Bare legs, washerboard abs, indifferent bikinis, abject devastation. Every member of the female cast shows off a little something. Pregnant Claire mentions to Shannon, in her jovial Australian manner that has always seemed so at odds with her hyperdramatic flashback plots, that she used to have a stomach. Kate takes an ocean bath and gets awkwardly checked out by Sun and even more awkwardly checked out by the camera. Sun, in a fit of demure rebellion, undoes the top button on her shirt.
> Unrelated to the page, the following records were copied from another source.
Relaxed surfaces of InSe (P63/mmc)

Miller indices refer to the conventional cell with roughly a = 4.0 Å, c = 17.4 Å. A slab's termination, or an adsorbate's site, needn't be the most stable one. Unless it was free, the lattice is the bulk crystal's, which may come from another functional.

A (0001) slab (4 In and 4 Se atoms), relaxed in r2SCAN:
8
Lattice="4.0434 0 0 -2.0217 3.5017 0 0 0 28.3735" pbc="T T F"
Se 0 2.334 7.172
In 2.022 1.167 8.431
In 2.022 1.167 11.228
Se 0 2.334 12.487
Se 2.022 1.167 15.886
In 0 2.334 17.145
In 0 2.334 19.943
Se 2.022 1.167 21.201

Relaxed structures: AgCoO2

In AgCoO2, every Co atom was replaced by Mn or Ni. Each began in the structure of AgCoO2, and the atoms and the lattice relaxed within its symmetry.

AgMnO2 (P63/mmc), held on the lattice of AgCoO2, spin-polarized, relaxed in PBE (VASP):
{"group": "P6_3/mmc", "cell": {"a": 2.892, "c": 24.81}, "sites": [["Ag", "2a", 0, 0, 0], ["Ag", "2d", "1/3", "2/3", 0.75], ["Mn", "4f", "1/3", "2/3", 0.125], ["O", "4e", 0, 0, 0.085], ["O", "4f", "1/3", "2/3", 0.6651]]}

Relaxed structures: PbZn3S2Se2

In PbZn3S2Se2, every Pb atom was replaced by Mg, Cd or Sn. Each began in the structure of PbZn3S2Se2, and the atoms and the lattice relaxed within its symmetry.

PbZn3S2Se2 (Cmm2), relaxed in r2SCAN (GPAW):
{"group": "Cmm2", "cell": {"a": 7.816, "b": 9.062, "c": 5.347}, "sites": [["Pb", "2a", 0, 0, 0.9058], ["S", "4e", 0, 0.2961, 0.7432], ["Se", "4d", 0.2473, 0, 0.2843], ["Zn", "2b", 0, 0.5, 0.0093], ["Zn", "4c", 0.25, 0.25, 0.5149]]}

PbZn3S2Se2 (Cmm2), relaxed in PBEsol+D3(BJ) (SIESTA) (doubtful: it relaxed to a cell whose proportions differ from the given one's by over 8%):
{"group": "Cmm2", "cell": {"a": 7.783, "b": 9.208, "c": 4.933}, "sites": [["Pb", "2a", 0, 0, 0.8722], ["S", "4e", 0, 0.2949, 0.7523], ["Se", "4d", 0.2423, 0, 0.293], ["Zn", "2b", 0, 0.5, 0.0155], ["Zn", "4c", 0.25, 0.25, 0.5108]]}

CdZn3S2Se2 (Cmm2), relaxed in PBEsol (VASP):
{"group": "Cmm2", "cell": {"a": 7.916, "b": 7.962, "c": 5.613}, "sites": [["Cd", "2a", 0, 0, 0.987], ["S", "4e", 0, 0.2625, 0.7386], ["Se", "4d", 0.2384, 0.5, 0.2626], ["Zn", "2b", 0, 0.5, 0.9852], ["Zn", "4c", 0.25, 0.25, 0.5127]]}

CdZn3S2Se2 (Cmm2), relaxed in r2SCAN (GPAW):
{"group": "Cmm2", "cell": {"a": 7.947, "b": 7.997, "c": 5.634}, "sites": [["Cd", "2a", 0, 0, 0.9866], ["S", "4e", 0, 0.263, 0.7385], ["Se", "4d", 0.2386, 0.5, 0.2628], ["Zn", "2b", 0, 0.5, 0.9863], ["Zn", "4c", 0.25, 0.25, 0.5122]]}

SnZn3S2Se2 (Cmm2), relaxed in r2SCAN (GPAW):
{"group": "Cmm2", "cell": {"a": 7.753, "b": 9.1, "c": 5.243}, "sites": [["S", "4e", 0, 0.2925, 0.7511], ["Se", "4d", 0.2434, 0, 0.2796], ["Sn", "2a", 0, 0, 0.9038], ["Zn", "2b", 0, 0.5, 0.005], ["Zn", "4c", 0.25, 0.25, 0.515]]}

SnZn3S2Se2 (Cmm2), relaxed in PBEsol+D3(BJ) (SIESTA) (doubtful: it relaxed to a cell whose proportions differ from the given one's by over 8%):
{"group": "Cmm2", "cell": {"a": 7.741, "b": 9.247, "c": 4.815}, "sites": [["S", "4e", 0, 0.2885, 0.762], ["Se", "4d", 0.2416, 0, 0.2901], ["Sn", "2a", 0, 0, 0.8748], ["Zn", "2b", 0, 0.5, 0.0039], ["Zn", "4c", 0.25, 0.25, 0.5085]]}

CdZn3S2Se2 (Cmm2), held on the lattice of PbZn3S2Se2, relaxed in PBEsol (VASP):
{"group": "Cmm2", "cell": {"a": 7.792, "b": 9.064, "c": 5.247}, "sites": [["Cd", "2a", 0, 0, 0.9593], ["S", "4e", 0, 0.2637, 0.7498], ["Se", "4d", 0.2428, 0.5, 0.2757], ["Zn", "2b", 0, 0.5, 0.9819], ["Zn", "4c", 0.25, 0.25, 0.5039]]}

CdZn3S2Se2 (Cmm2), held on the lattice of PbZn3S2Se2, relaxed in r2SCAN (GPAW):
{"group": "Cmm2", "cell": {"a": 7.815, "b": 9.064, "c": 5.347}, "sites": [["Cd", "2a", 0, 0, 0.9592], ["S", "4e", 0, 0.264, 0.7484], ["Se", "4d", 0.2433, 0.5, 0.2739], ["Zn", "2b", 0, 0.5, 0.9859], ["Zn", "4c", 0.25, 0.25, 0.5052]]}

Relaxed structures: RhCu2Al4

In RhCu2Al4, every Rh atom was replaced by Co or Ag. Each began in the structure of RhCu2Al4, and the atoms and the lattice relaxed within its symmetry.

RhCu2Al4 (Cmmm), relaxed in MS0 (VASP):
{"group": "Cmmm", "cell": {"a": 6.047, "b": 8.103, "c": 4.042}, "sites": [["Al", "4e", 0.25, 0.25, 0], ["Al", "4h", 0.2245, 0.5, 0.5], ["Cu", "4j", 0, 0.2364, 0.5], ["Rh", "2a", 0, 0, 0]]}

CoCu2Al4 (Cmmm), relaxed in PBEsol (VASP):
{"group": "Cmmm", "cell": {"a": 5.988, "b": 7.921, "c": 3.987}, "sites": [["Al", "4e", 0.25, 0.25, 0], ["Al", "4h", 0.2296, 0.5, 0.5], ["Co", "2a", 0, 0, 0], ["Cu", "4j", 0, 0.2338, 0.5]]}

CoCu2Al4 (Cmmm), relaxed in MS0 (VASP):
{"group": "Cmmm", "cell": {"a": 5.966, "b": 7.928, "c": 3.975}, "sites": [["Al", "4e", 0.25, 0.25, 0], ["Al", "4h", 0.23, 0.5, 0.5], ["Co", "2a", 0, 0, 0], ["Cu", "4j", 0, 0.2337, 0.5]]}

AgCu2Al4 (Cmmm), relaxed in PBEsol (VASP):
{"group": "Cmmm", "cell": {"a": 6.156, "b": 8.346, "c": 4.119}, "sites": [["Ag", "2a", 0, 0, 0], ["Al", "4e", 0.25, 0.25, 0], ["Al", "4h", 0.2169, 0.5, 0.5], ["Cu", "4j", 0, 0.2442, 0.5]]}

AgCu2Al4 (Cmmm), relaxed in MS0 (VASP):
{"group": "Cmmm", "cell": {"a": 5.896, "b": 8.567, "c": 4.186}, "sites": [["Ag", "2a", 0, 0, 0], ["Al", "4e", 0.25, 0.25, 0], ["Al", "4h", 0.2224, 0.5, 0.5], ["Cu", "4j", 0, 0.248, 0.5]]}

AgCu2Al4 (Cmmm), held on the lattice of RhCu2Al4, relaxed in r2SCAN (VASP):
{"group": "Cmmm", "cell": {"a": 6.078, "b": 8.094, "c": 4.051}, "sites": [["Ag", "2a", 0, 0, 0], ["Al", "4e", 0.25, 0.25, 0], ["Al", "4h", 0.2155, 0.5, 0.5], ["Cu", "4j", 0, 0.2434, 0.5]]}

AgCu2Al4 (Cmmm), held on the lattice of RhCu2Al4, relaxed in PBEsol (VASP):
{"group": "Cmmm", "cell": {"a": 6.081, "b": 8.083, "c": 4.042}, "sites": [["Ag", "2a", 0, 0, 0], ["Al", "4e", 0.25, 0.25, 0], ["Al", "4h", 0.215, 0.5, 0.5], ["Cu", "4j", 0, 0.2419, 0.5]]}

AgCu2Al4 (Cmmm), held on the lattice of RhCu2Al4, relaxed in MS0 (VASP):
{"group": "Cmmm", "cell": {"a": 6.048, "b": 8.103, "c": 4.042}, "sites": [["Ag", "2a", 0, 0, 0], ["Al", "4e", 0.25, 0.25, 0], ["Al", "4h", 0.2156, 0.5, 0.5], ["Cu", "4j", 0, 0.2415, 0.5]]}

Relaxed structures: F-43m GaP(110) on P-4m2 Si3Ge(112) [diamond structure (110)]

2 cells of GaP(110) on 1 of Si3Ge(112), with [001] along [1-10]; the film is strained by +0.9% and +0.7% in the plane and −0.3% along its normal. The learned potential PET-MAD placed the film on the substrate, for up to three pairs of terminations. DFT then relaxed up to 6 Å on each side of the interface, with the rest of the substrate held and the rest of the film rigid, and the same atoms of each slab alone.

The strained slab of F-43m GaP(110) alone (20 Ga and 20 P atoms), relaxed in r2SCAN+rVV10:
40
Lattice="5.4703 0 0 0 7.7543 0 0 0 30.72" pbc="T T F"
P 3.111 1.891 6.555
P 3.111 5.768 6.555
Ga 1.981 3.83 7.149
Ga 1.983 7.707 7.148
Ga 4.341 1.89 8.586
Ga 4.341 5.768 8.586
P 0.224 3.829 8.668
P 0.226 7.706 8.668
P 2.986 1.889 10.557
Ga 1.619 3.827 10.591
P 2.986 5.765 10.557
Ga 1.62 7.704 10.591
Ga 4.34 1.884 12.484
P 0.229 3.822 12.484
Ga 4.34 5.761 12.484
P 0.229 7.7 12.484
P 2.964 1.884 14.4
Ga 1.605 3.822 14.4
P 2.964 5.761 14.4
Ga 1.605 7.699 14.4
Ga 4.34 1.884 16.316
P 0.229 3.822 16.316
Ga 4.34 5.761 16.316
P 0.229 7.7 16.316
P 2.964 1.884 18.232
Ga 1.605 3.822 18.232
P 2.964 5.761 18.232
Ga 1.605 7.699 18.232
Ga 4.354 1.884 20.124
Ga 4.354 5.761 20.124
P 0.252 3.822 20.16
P 0.252 7.7 20.16
P 2.964 1.881 22.051
Ga 1.606 3.82 22.128
P 2.964 5.759 22.051
Ga 1.606 7.697 22.128
Ga 4.722 1.879 23.573
Ga 4.722 5.756 23.573
P 0.384 3.817 24.165
P 0.384 7.694 24.165
Relaxed crystal structures

Zr5B4 (P-6m2), relaxed in r2SCAN:
{"group": "P-6m2", "cell": {"a": 3.189, "c": 29.952}, "sites": [["Zr", "1a", 0, 0, 0], ["Zr", "1d", "1/3", "2/3", 0.5], ["Zr", "2g", 0, 0, 0.1181], ["Zr", "2g", 0, 0, 0.2351], ["Zr", "2g", 0, 0, 0.4127], ["Zr", "2h", "1/3", "2/3", 0.3262], ["B", "2h", "1/3", "2/3", 0.0591], ["B", "2h", "1/3", "2/3", 0.1775], ["B", "2i", "2/3", "1/3", 0.0591], ["B", "2i", "2/3", "1/3", 0.1777]]}

Zr5B4 (P-6m2), relaxed in r2SCAN:
{"group": "P-6m2", "cell": {"a": 3.188, "c": 119.401}, "sites": [["Zr", "1a", 0, 0, 0], ["Zr", "2g", 0, 0, 0.0296], ["Zr", "2g", 0, 0, 0.0593], ["Zr", "2g", 0, 0, 0.0889], ["Zr", "2g", 0, 0, 0.1185], ["Zr", "2g", 0, 0, 0.1482], ["Zr", "2g", 0, 0, 0.1778], ["Zr", "2g", 0, 0, 0.2074], ["Zr", "2g", 0, 0, 0.2368], ["Zr", "2h", "1/3", "2/3", 0.2596], ["Zr", "2g", 0, 0, 0.2813], ["Zr", "2h", "1/3", "2/3", 0.3032], ["Zr", "2g", 0, 0, 0.3251], ["Zr", "2h", "1/3", "2/3", 0.3469], ["Zr", "2g", 0, 0, 0.3688], ["Zr", "2h", "1/3", "2/3", 0.3907], ["Zr", "2g", 0, 0, 0.4125], ["Zr", "2h", "1/3", "2/3", 0.4344], ["Zr", "2g", 0, 0, 0.4563], ["Zr", "2h", "1/3", "2/3", 0.4781], ["Zr", "1b", 0, 0, 0.5], ["B", "2h", "1/3", "2/3", 0.0148], ["B", "2h", "1/3", "2/3", 0.0444], ["B", "2h", "1/3", "2/3", 0.0741], ["B", "2h", "1/3", "2/3", 0.1037], ["B", "2h", "1/3", "2/3", 0.1333], ["B", "2h", "1/3", "2/3", 0.163], ["B", "2h", "1/3", "2/3", 0.1926], ["B", "2h", "1/3", "2/3", 0.2223], ["B", "2i", "2/3", "1/3", 0.0148], ["B", "2i", "2/3", "1/3", 0.0444], ["B", "2i", "2/3", "1/3", 0.0741], ["B", "2i", "2/3", "1/3", 0.1037], ["B", "2i", "2/3", "1/3", 0.1334], ["B", "2i", "2/3", "1/3", 0.163], ["B", "2i", "2/3", "1/3", 0.1926], ["B", "2i", "2/3", "1/3", 0.2224]]}

Zr5B4 (Immm), relaxed in r2SCAN:
{"group": "Immm", "cell": {"a": 3.519, "b": 23.286, "c": 3.221}, "sites": [["Zr", "2a", 0, 0, 0], ["Zr", "4g", 0, 0.4111, 0], ["Zr", "4h", 0, 0.2955, 0.5], ["B", "4g", 0, 0.1277, 0], ["B", "4h", 0, 0.1674, 0.5]]}

Zr5B4 (Pmmm), relaxed in r2SCAN:
{"group": "Pmmm", "cell": {"a": 3.521, "b": 23.359, "c": 3.193}, "sites": [["Zr", "1a", 0, 0, 0], ["Zr", "2n", 0, 0.1182, 0.5], ["Zr", "2m", 0, 0.2352, 0], ["Zr", "2p", 0.5, 0.3236, 0.5], ["Zr", "2m", 0, 0.4116, 0], ["Zr", "1h", 0.5, 0.5, 0.5], ["B", "2p", 0.5, 0.0392, 0.5], ["B", "2o", 0.5, 0.0783, 0], ["B", "2o", 0.5, 0.1575, 0], ["B", "2p", 0.5, 0.1967, 0.5]]}

Zr5B4 (Pnma), relaxed in r2SCAN:
{"group": "Pnma", "cell": {"a": 6.473, "b": 12.616, "c": 6.525}, "sites": [["Zr", "4c", 0.3692, 0.25, -0.0293], ["Zr", "8d", 0.1945, 0.1192, 0.3129], ["Zr", "8d", 0.0494, 0.0971, 0.8167], ["B", "4c", 0.9824, 0.25, 0.094], ["B", "4c", 0.2801, 0.25, 0.5949], ["B", "8d", 0.1098, 0.9584, 0.5162]]}

Zr5B4 (R-3m), relaxed in r2SCAN:
{"group": "R-3m", "cell": {"a": 3.192, "c": 45.061}, "sites": [["Zr", "3a", 0, 0, 0], ["Zr", "6c", 0, 0, 0.0777], ["Zr", "6c", 0, 0, 0.1952], ["B", "6c", 0, 0, 0.2939], ["B", "6c", 0, 0, 0.3729]]}

Relaxed surfaces of Pt3Te5Se (P31m)

Miller indices refer to the conventional cell with roughly a = 6.9 Å, c = 5.2 Å. A slab's termination, or an adsorbate's site, needn't be the most stable one. Unless it was free, the lattice is the bulk crystal's, which may come from another functional.

A (0001) slab (9 Pt, 3 Se and 15 Te atoms), relaxed in r2SCAN+rVV10 with the first 9 atoms held:
27
Lattice="6.9211 0 0 -3.4605 5.9938 0 0 0 27.5299" pbc="T T F"
Te 4.594 0 12.393
Te 1.163 2.015 12.393
Te -2.297 3.979 12.393
Pt 2.283 0 13.762
Pt -1.142 1.978 13.762
Pt 2.319 4.016 13.762
Se 0 0 15
Te 3.461 1.998 15.137
Te 0 3.996 15.137
Te 4.574 0 7.101
Te 1.174 2.033 7.101
Te -2.287 3.961 7.101
Pt 2.273 0 8.493
Pt -1.136 1.968 8.493
Pt 2.324 4.026 8.493
Se 0 0 9.724
Te 3.461 1.998 9.847
Te 0 3.996 9.847
Te 4.598 0 17.687
Te 1.162 2.012 17.687
Te -2.299 3.982 17.687
Pt 2.285 0 19.031
Pt -1.143 1.979 19.031
Pt 2.318 4.015 19.031
Se 0 0 20.268
Te 3.461 1.998 20.438
Te 0 3.996 20.438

Nothing about this second hour is subtle. If the first half of the pilot draws its energy from the neat little tease - seeing blood splatter over the windshield, hearing distant roars in dark jungles, what was Charlie doing in the bathroom - the second hour is all about taking it to the limit one, two, five, ten more times. Flashback Charlie gets chased through a plane and Mile-High-Clubs a couple gumrubs of brown sugar heroin; Walt finds a pair of handcuffs, which starts up some Agatha Christie paranoia among the castaways that seems forgotten pretty quickly; Sawyer shoots the first of the show's poorly animated polar bears (although here it's thankfully hidden behind tall grass and quick cuts); Jack tries to pull a piece of shrapnel out of the Marshall's stomach, leading Hurley to pass out right as the Marshal wakes up; and a French chick who's been talking on the radio for almost twenty years gives the show the first iteration of what remains its most powerful subplot - the endless suspicion that our merry band of castaways are not the only people on the island.
Three and a half seasons later, we've met the french chick, the others, and the freighter folk, but we still don't really know who's out there. I remember making a bet, back at the start of the season, that the "Natives" from Ben's flashback were going to be this season's answers to the Tailies and the Others - the mysterious new bunch of people we focus on. Well, then the freighter appeared, so I guess there's always season 5.